2. A material as claimed in Claim 1 wherein the alkyl naphthalene sulphonic acid is di-isobutyl naphthalene sulphonic acid or tri-isopropyl naphthalene sulphonic acid.

3. A material as claimed in Claim 1 wherein the alkyl naphthalene sulphonic acid derivative is sodium di-isobutyl naphthalene sulphonate or sodium tr-isopropyl naphthalene sulphonate.

4. A material as claimed in Claim 1 wherein the surfactant is sodium dioctyl sulphosuccinate, sodium dodecyl benzene sulphonate, sodium dicyclohexyl sulphosuccinate, sodium ditridecyl sulphosuccinate, sodium lauryl sulphate, sodium alkyl phenol ether sulphate, sodium diamyl sulphosuccinate or sodium ethoxy lauryl sulphate.

5. A material as claimed in Claim 1 or 4 wherein the surfactant is in admixture with acetyl benzene sulphonic acid, benzaldehyde sulphonic acid, xylene sulphonic acid, sulphosalicylic acid, naphthalene-2sulphonic acid, mesitylene sulphonic acid, camphor sulphonic acid, or octyl phenol sulphonic acid.

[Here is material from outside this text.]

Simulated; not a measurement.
{"material": "amorphous HfAl₂O₅", "defect": "Ge in place of Al", "method": "These results are calculated by density functional theory, in the hybrid HSE06 unless a key names another functional. The film is modelled by 6 periodic cells, with no surface, which were chosen from 8 for a low energy and a wide gap. First the learned potential PET-MAD-S 1.6 quenched them from the melt at about 70 K/ps, with springs to keep hot anions from pairing. r²SCAN then aged each by keeping whichever of over 100 local disturbances lowered it, and r²SCAN+rVV10 relaxed it to zero stress. Plain r²SCAN then relaxed its atoms once more. Each site is a random Al atom of a cell. The film only relaxes about the defect, and isn't melted or annealed with it, so an impurity that was there during growth may be bonded otherwise. Our plane-wave PAW DFT code relaxed each charge at fixed volume and spin, first in r²SCAN (500 eV) from distorted starts and from the neighbouring charges' structures, and then in HSE06 (450 eV) from the best of those, at the k-point (¼, ¼, ¼), with Γ too for the band edges. Spin–orbit coupling and zero-point motion are left out. Charged cells have Kumagai and Oba's correction, and vertical levels that of Gake et al., both in our own code, with the film's dielectric constants from perturbation theory in r²SCAN, at Γ in one to three of its cells.", "known_error": "In our tests, mostly on vacancies, H and main-group guests in oxides and nitrides, a site's thermodynamic level in HSE06 moved by 0.05 eV in VASP at the same structures (root mean square), by 0.2 in a cell four times as large, and by 0.2 with 60% more starts, which moved a mean of six sites by 0.1. Most hardly moved, and a few by 1 eV or more. Those starts moved HSE06's vertical levels by 0.4 eV, and formation energies in both HSE06 and r²SCAN by 0.2, apart from two sites in Si₃N₄. Where we compared them, HSE06's gaps of such cells lay from about 1.5 eV under measured ones (SiO₂ and AlN) to about 1 over (Nb₂O₅), so whether a level near an edge is in a real film's gap isn't settled.", "check_against_measurements": "In HSE06, eleven vertical levels in amorphous oxides were 0.9 eV from measured absorption, photoemission and detrapping energies (root mean square), which misses our bar of 0.6, though an absorption also has the attraction that these leave out. The error in a change was 1.2 eV, against 2.1 for predicting none. HSE06's thermodynamic levels in two silicate glasses failed against redox potentials in melts: under 80% of pairs were in order, and changes were worse than predicting none. A melt compensates each charge and these cells don't, and the errors follow the defect's charge, by about 1 eV for each unit.", "definitions": "A level is the Fermi level at which two relaxed charges are equal in energy, whatever barrier lies between them. A vertical level keeps the atoms of its first charge, and has no attraction between electron and hole. Each method's edges are its own highest filled and lowest empty levels of the same cell with nothing added. They can be tail states, and they and the film's own traps can lie on the miscoordinated atoms that a fast quench leaves. U is the level at which a charge gains an electron less that at which it loses one. It is given only at sites where every carrier is on or beside the defect, and the spin on the Ge changes in both steps with no bond between anions made or broken, so its mean needn't be the difference of the mean levels. A carrier counts as spread if under about half of it lies in a sphere of 15 atoms' volume. So small a cell can't hold a shallow, hydrogen-like state. A state with no unpaired electron is spin-restricted. Each method has its own state of each charge, which is the lowest that it found, except that one with a spread carrier has to be 0.7 eV lower to count, and one with a carrier trapped elsewhere 0.5 eV. Charges that weren't tried can be lower, as the film itself can trap further carriers. A bond is any contact within 0.45 Å of the covalent radii's sum that no third atom bridges at over 80°. Formation energies have the Fermi level at the method's own valence edge, and exchange atoms with Ge and fcc Al. They leave out what the glass itself gained, where undoing the defect shows a gain. If the Ge held all the change, its formal valence would be the charge plus 3. An atom's spin or share is that in its Voronoi cell.", "charges_tried": ["+1", "0", "−1"], "site": "1 of 6", "place_angstrom": [7.5, 6.1, 3.25], "bonds_of_the_Al_that_was_there_in_r2scan": "O at 1.78, O at 1.82, O at 1.82, O at 1.83, O at 1.83 Å", "the_host_cells_atoms_by_number_of_bonds_in_r2scan": {"Al": {"4": 7, "5": 19, "6": 2}, "Hf": {"5": 1, "6": 4, "7": 8, "8": 1}, "O": {"2": 2, "3": 48, "4": 20}}, "structure_before_relaxing_made_from_the_r2scan_host": {"lattice_angstrom": [[10.701, 0.429, -0.087], [0.432, 10.55, 0.058], [-0.091, 0.06, 11.03]], "positions_angstrom": {"Al1": [8.18, 1.33, 3.96], "Al2": [1.84, 8.14, 5.42], "Al3": [6.03, 7.65, 1.26], "Al4": [4.05, 1.26, 1.24], "Al5": [1.04, 1.0, 4.58], "Al6": [5.02, 3.07, 10.17], "Al7": [5.67, 1.06, 7.17], "Al8": [3.54, 5.79, 11.49], "Al9": [9.41, 4.62, 0.32], "Al10": [4.93, 4.91, 3.36], "Al11": [7.87, 7.43, 9.69], "Al12": [9.04, 1.75, 6.68], "Al13": [6.92, 3.25, 7.72], "Al14": [5.75, 8.58, 8.24], "Al15": [3.57, 0.97, 8.9], "Al16": [7.53, 7.32, 6.59], "Al17": [1.52, 2.68, 6.97], "Al18": [4.56, 9.72, 5.93], "Al19": [3.55, 9.8, 3.42], "Al20": [8.38, 9.15, 2.15], "Al21": [6.75, 5.09, 10.49], "Al22": [5.56, 7.41, 4.66], "Al23": [1.27, 4.99, 5.55], "Al24": [7.17, 3.0, 2.05], "Al25": [10.53, 2.21, 2.16], "Al26": [9.54, 9.46, 4.95], "Al27": [5.02, 1.67, 4.08], "Hf28": [1.59, 10.29, 7.63], "Hf29": [3.28, 8.94, -0.15], "Hf30": [6.68, 10.73, 10.71], "Hf31": [8.6, 4.65, 5.59], "Hf32": [10.26, 10.85, 10.45], "Hf33": [10.01, 4.77, 8.39], "Hf34": [0.98, 8.99, 2.26], "Hf35": [10.34, 6.63, 2.71], "Hf36": [1.98, 3.88, 2.41], "Hf37": [4.54, 4.37, 6.23], "Hf38": [2.85, 7.07, 8.22], "Hf39": [10.35, 7.93, 7.48], "Hf40": [1.39, 2.87, 10.62], "Hf41": [0.49, 6.99, 10.68], "O42": [7.77, 4.12, 0.75], "O43": [2.21, -0.12, 9.38], "O44": [5.91, 6.91, 2.87], "O45": [2.28, 8.47, 3.8], "O46": [3.92, 5.57, 7.66], "O47": [8.78, 2.19, 2.43], "O48": [4.36, 7.45, 0.81], "O49": [1.09, 3.23, 8.57], "O50": [11.25, 6.41, 8.71], "O51": [6.91, 9.18, 9.52], "O52": [6.84, 9.27, 1.28], "O53": [7.34, 1.5, 7.35], "O54": [7.25, 6.62, 4.98], "O55": [9.96, 6.26, 0.68], "O56": [0.4, 1.39, 6.24], "O57": [4.9, 4.82, 10.82], "O58": [1.22, 8.4, 8.51], "O59": [2.63, 2.28, 1.32], "O60": [0.47, 9.01, 6.15], "O61": [5.11, 2.75, 7.21], "O62": [5.61, 2.14, 0.77], "O63": [2.95, 10.68, 4.95], "O64": [8.56, 2.8, 5.08], "O65": [6.7, 4.52, 6.45], "O66": [4.15, 0.7, 2.89], "O67": [4.6, 5.9, 4.83], "O68": [1.1, 2.42, 3.57], "O69": [1.18, 7.02, 1.69], "O70": [2.02, 4.62, 0.33], "O71": [8.42, 10.05, 3.61], "O72": [3.07, 8.68, 6.64], "O73": [6.48, 3.74, 9.33], "O74": [4.26, 8.16, 9.1], "O75": [5.04, 10.22, 7.71], "O76": [9.79, 9.53, 1.17], "O77": [8.03, 0.95, 10.65], "O78": [5.19, 0.65, 5.5], "O79": [3.66, 5.06, 2.17], "O80": [6.91, 6.78, 0.01], "O81": [4.58, 10.53, 11.15], "O82": [8.78, 3.42, 7.53], "O83": [1.17, 5.21, 3.82], "O84": [10.11, 3.74, 10.13], "O85": [3.32, 2.5, 9.88], "O86": [9.06, 6.25, 7.04], "O87": [5.36, 1.34, 9.22], "O88": [10.69, 4.52, 6.23], "O89": [0.11, 0.19, 3.27], "O90": [10.96, 1.52, 0.46], "O91": [6.58, 1.87, 3.36], "O92": [1.4, 6.61, 6.29], "O93": [8.47, 5.59, 9.7], "O94": [8.94, 0.54, 5.42], "O95": [8.76, 8.59, 6.32], "O96": [2.52, 6.86, 10.29], "O97": [2.85, 9.69, 1.76], "O98": [2.57, 1.3, 7.43], "O99": [10.47, 8.35, 3.78], "O100": [6.9, 7.16, 8.23], "O101": [4.43, 3.36, 4.22], "O102": [6.62, 4.52, 2.99], "O103": [9.51, 8.24, 9.44], "O104": [2.5, 3.84, 6.05], "O105": [8.4, 7.4, 2.43], "O106": [5.84, 8.25, 6.37], "O107": [10.1, 0.73, 8.36], "O108": [1.08, 8.97, 11.05], "O109": [10.76, 3.94, 1.51], "O110": [9.09, 5.32, 3.73], "O111": [4.79, 8.92, 4.29], "Ge112": [7.5, 6.1, 3.25]}}, "gap_in_hse06_ev": 5.98, "gap_in_r2scan_ev": 4.72, "levels": [{"charges": "+1/0", "above_valence_edge_in_hse06_ev": 4.78, "below_conduction_edge_in_hse06_ev": 1.2, "above_valence_edge_in_r2scan_ev": 3.81}, {"charges": "0/−1", "above_valence_edge_in_hse06_ev": 2.93, "below_conduction_edge_in_hse06_ev": 3.05, "above_valence_edge_in_r2scan_ev": 2.03}, {"charges": "+1/−1", "above_valence_edge_in_hse06_ev": 3.85, "below_conduction_edge_in_hse06_ev": 2.13, "above_valence_edge_in_r2scan_ev": 2.92}], "vertical_levels": [{"from_charge": "0", "to_charge": "+1", "above_valence_edge_in_hse06_ev": 2.63, "below_conduction_edge_in_hse06_ev": 3.35}, {"from_charge": "0", "to_charge": "−1", "above_valence_edge_in_hse06_ev": 5.94, "below_conduction_edge_in_hse06_ev": 0.04}, {"from_charge": "−1", "to_charge": "0", "above_valence_edge_in_hse06_ev": 1.06, "below_conduction_edge_in_hse06_ev": 4.92}], "u_by_charge_in_hse06_ev": {"0": -1.84}, "states_in_hse06": [{"charge": "+1", "unpaired_electrons": 0, "lowest_of_the_charges_tried_at_fermi_levels": "below 3.85 eV", "formation_energy_in_r2scan_ev": 2.37, "correction_included_in_hse06_ev": 0.2, "bonds_of_the_added_Ge": "O at 1.79, O at 1.81, O at 1.81, O at 1.82, O at 1.82 Å", "unpaired_electrons_tried_in_either_method": [0], "starts": {"HSE06": 1, "r²SCAN": 8}, "largest_force_ev_per_angstrom": 0.02, "relaxed_positions_of_atoms_that_moved_over_0.15_angstrom": {"Al12": [9.06, 1.57, 6.93], "O64": [8.48, 2.86, 4.89]}}, {"charge": "0", "unpaired_electrons": 1, "carriers": "on or beside the defect", "formation_energy_in_r2scan_ev": 6.19, "bonds_of_the_added_Ge": "O at 1.88, O at 1.90, O at 1.93, O at 1.96, O at 2.00 Å", "atoms_with_most_spin": [{"atom": "Ge112", "spin": 0.45}, {"atom": "O102", "spin": 0.12, "from_the_added_atom_angstrom": 1.9, "bonds": "Al at 1.75, Al at 1.87, Ge at 1.93 Å"}, {"atom": "O105", "spin": 0.11, "from_the_added_atom_angstrom": 1.9, "bonds": "Al at 1.74, Ge at 1.90, Hf at 2.06 Å"}, {"atom": "O110", "spin": 0.1, "from_the_added_atom_angstrom": 2.0, "bonds": "Ge at 1.96, Hf at 2.03, Hf at 2.08 Å"}], "other_minima": [{"uncorrected_energy_over_this_in_hse06_ev": 0.16, "unpaired_electrons": 1}], "unpaired_electrons_tried_in_either_method": [1], "starts": {"HSE06": 2, "r²SCAN": 9}, "largest_force_ev_per_angstrom": 0.015, "relaxed_positions_of_atoms_that_moved_over_0.15_angstrom": {"Al2": [1.72, 8.13, 5.33], "O99": [10.66, 8.38, 3.92], "O102": [6.56, 4.39, 3.03], "O105": [8.57, 7.6, 2.63], "O110": [9.25, 5.34, 3.82], "Ge112": [7.6, 6.02, 3.01]}}, {"charge": "−1", "unpaired_electrons": 0, "carriers": "on or beside the defect", "lowest_of_the_charges_tried_at_fermi_levels": "above 3.85 eV", "formation_energy_in_r2scan_ev": 8.22, "correction_included_in_hse06_ev": 0.05, "bonds_of_the_added_Ge": "O at 1.85, O at 1.91, O at 2.07, O at 2.17 Å", "unpaired_electrons_tried_in_either_method": [0, 2], "starts": {"HSE06": 1, "r²SCAN": 29}, "largest_force_ev_per_angstrom": 0.028, "relaxed_positions_of_atoms_that_moved_over_0.15_angstrom": {"Al1": [8.2, 1.48, 3.99], "Al2": [1.6, 8.13, 5.31], "Al5": [1.19, 1.05, 4.58], "Al10": [4.83, 4.75, 3.35], "Al12": [8.95, 1.53, 7.13], "Al15": [3.49, 0.99, 9.09], "Al20": [8.41, 9.4, 2.2], "Al22": [5.68, 7.33, 4.61], "Al23": [0.97, 5.01, 5.48], "Al24": [7.09, 2.89, 1.95], "Al26": [9.55, 9.64, 5.08], "Hf35": [10.27, 6.72, 2.9], "O44": [6.14, 6.93, 2.81], "O47": [8.74, 2.09, 2.29], "O53": [7.21, 1.45, 7.48], "O56": [0.61, 1.33, 6.24], "O60": [0.41, 9.12, 6.25], "O63": [3.12, 10.73, 4.86], "O64": [8.58, 3.11, 4.64], "O66": [4.24, 0.63, 2.79], "O69": [1.07, 7.08, 1.79], "O71": [8.52, 10.21, 3.71], "O76": [9.83, 9.79, 1.25], "O77": [8.04, 0.9, 10.49], "O83": [1.47, 5.31, 3.79], "O86": [9.07, 6.27, 7.2], "O88": [10.73, 4.36, 6.49], "O94": [8.88, 0.78, 5.56], "O99": [10.66, 8.5, 3.99], "O101": [4.32, 3.27, 4.21], "O102": [6.43, 4.38, 2.81], "O105": [8.59, 7.73, 2.57], "O110": [9.98, 5.84, 4.68], "Ge112": [7.62, 5.85, 3.02]}}]}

6. A material as claimed in any one of the preceding claims wherein the condensation product is substantially free of hydroxy methyl groups.

7. A material as claimed in Claim 1 substantially as hereinbefore described in any one of Examples 1 to 8.

8. A solution of the material claimed in any preceding claim in ethanol, ethyl methyl ketone, or a mixture of toluene and isopropanol as solvent.

9. A radiation sensitive plate comprising

a substrate coated with a material as claimed in any one of Claims 1 to 8.